Retrospection on enforcement and regulatory developments

The year 2025 marked a pivotal moment in the global fight against trade-based money laundering (TBML). Despite representing only 2% of fentanyl-related suspicious activity reports (SARs) filed in 2024, TBML accounted for 42% of the aggregate dollar value involved in such cases, says the 2025 TBML Year End Report: Trade Finance Fraud Analysis & Global Compliance Outlook by Cleareye.ai

This concentration highlighted the increasing sophistication of criminal organisations using trade finance and the pressing need for improved regulatory and technological measures.

Retrospection on enforcement and regulatory developments

In 2025, enforcement efforts increased significantly. U.S. Attorney General Pam Bondi issued a February memo calling for the elimination of cartels and transnational criminal organisations. 

This increased the risk of investigations for financial institutions involved in suspicious cross-border payments linked to fraudulent trade. The message was clear – such activities would no longer be tolerated.

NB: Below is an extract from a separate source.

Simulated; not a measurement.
{"formula": "CaFeZn2H8", "space_group": "P-3", "property": "refractive index and optical absorption", "method": {"name": "r²SCAN by independent particles, moved to HSE06's gap, without excitons, local fields, phonons or spin–orbit coupling", "program": "dft"}, "notes": ["The onsets share the error of HSE06's gap. In our tests on eight compounds of Cr, Fe, Co or Ni without moments, HSE06's gap was always wider than the measured one, by 0.5 to 2.3 eV, about as much as it lay above plain r²SCAN's.", "The remaining notes are on the crystal's structure and ground state.", "The gap in r²SCAN is typically 20 to 30% too narrow, by our tests."], "caution": "Some of these results are doubtful; see the notes after them.", "structure": {"cell": {"a": 4.348, "c": 6.076}, "sites": [["Ca", "1a", 0, 0, 0], ["Fe", "1b", 0, 0, 0.5], ["Zn", "2d", "1/3", "2/3", 0.3454], ["H", "2d", "1/3", "2/3", 0.0625], ["H", "6g", 0.069, 0.3124, 0.6569]], "relaxed_in": "r²SCAN", "starting_structure": "a calculated one from the Alexandria database"}, "values": {"refractive_index_at_long_wavelengths": 2.22, "electronic_permittivity": 4.92, "refractive_index_at_589_nm": 2.29, "refractive_index_at_589_nm_by_polarisation": {"across c": 2.3, "along c": 2.29}, "birefringence_at_long_wavelengths": 0.009, "birefringence_at_589_nm": 0.009, "abbe_number": 23, "onset_of_direct_absorption_at_1_per_μm_eV": 3.9, "onset_above_band_gap_eV": 0.8, "onset_of_direct_absorption_at_10_per_μm_eV": 4.57, "direct_absorption_at_589_nm_per_μm": 0, "efficiency_of_an_ideal_solar_cell_0.5_μm_thick_by_direct_absorption_percent": 0.1}, "ground_state": {"method": "r²SCAN", "program": "dft", "energy_above_hull_meV_per_atom": 42, "magnetic_order": "none"}, "notes_on_the_results": {"notes": ["The shift to HSE06's gap, of 1.55 eV, is probably set by d or f levels. It would then be false for the other transitions, and this spectrum far from the real one.", "Every transition is moved up by 1.55 eV, which makes the least direct gap 3.77 eV, as in HSE06. The band gap in HSE06 is 3.10 eV, and without phonons nothing is absorbed between the two.", "The transition across r²SCAN's least direct gap, at M, is forbidden or nearly so: its Kane energy 2|p|²/m is under 0.01 eV. The first transition at that point whose mean Kane energy is 1 eV or more lies 1.83 eV higher.", "Up to 11 eV, the mean ε₂, smoothed by 0.1 eV, has peaks of 7.6 at 6.8 eV, 7.7 at 8.1 eV and 6.9 at 9.1 eV.", "Sunlight (AM1.5G) offers 1.4 mA/cm² above the band gap of 3.10 eV, of which a film 500 nm thick on a mirror, with no reflection at its front, absorbs 0.0 by direct transitions. With only the radiative loss of a perfect absorber with that gap, a film's efficiency would be 0.1%. With so indirect a gap a real film also absorbs with a phonon's help, as silicon does, and could be far more efficient.", "If this gap lies between the filled and the empty d levels of Fe, HSE06 may overstate it, since in pyrite it sets such levels over 1 eV farther apart than GW does (Zhang and Jiang, 2021, Front. Chem. 9, 747972). The onsets would then be too high, and the index too low."], "on_the_method": {"known_error": "In our test on pyrite, in which so large a shift was set by d levels, this method put the edge of absorption over 1 eV too high."}}, "run_times": {"this_property": ["HSE06 single point with band energies (12 atoms, 81 k-points, bands at 4 k-points): 17 s on 16 vCPUs (AMD EPYC).", "r²SCAN single point with independent-particle optics (12 atoms, 192 k-points, 66 bands, k·p interpolation between the k-points): 32 s on 4 vCPUs (Intel Xeon).", "r²SCAN single point with independent-particle optics (12 atoms, 192 k-points, 1 k-point for the optics, 26 empty bands): 13 s on 4 vCPUs (Intel Xeon).", "Together these used 7.5 vCPU-minutes."]}}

In April, FinCEN published an alert detailing TBML schemes associated with cartels. It uncovered broker networks linking Chinese nationals to cartel members, illustrating the level of coordination among these operations. 

Additionally, it showcased how these organisations used the electronics trade, especially cell phones and vaping devices, to launder billions in illegal funds.

The Corporate Transparency Act, enforced after Supreme Court approval in January, reduced the anonymity of shell companies by requiring disclosure of beneficial owners. 

Along the same lines, Europe strengthened its rules with the 6th Anti-Money Laundering Directive (6AMLD) and established the EU Anti-Money Laundering Authority. This centralised supervision replaces inconsistent national enforcement. These regulatory advances increased the operational burden on financial institutions and trade entities, mandating enhanced due diligence, beneficial ownership verification, and suspicious activity reporting.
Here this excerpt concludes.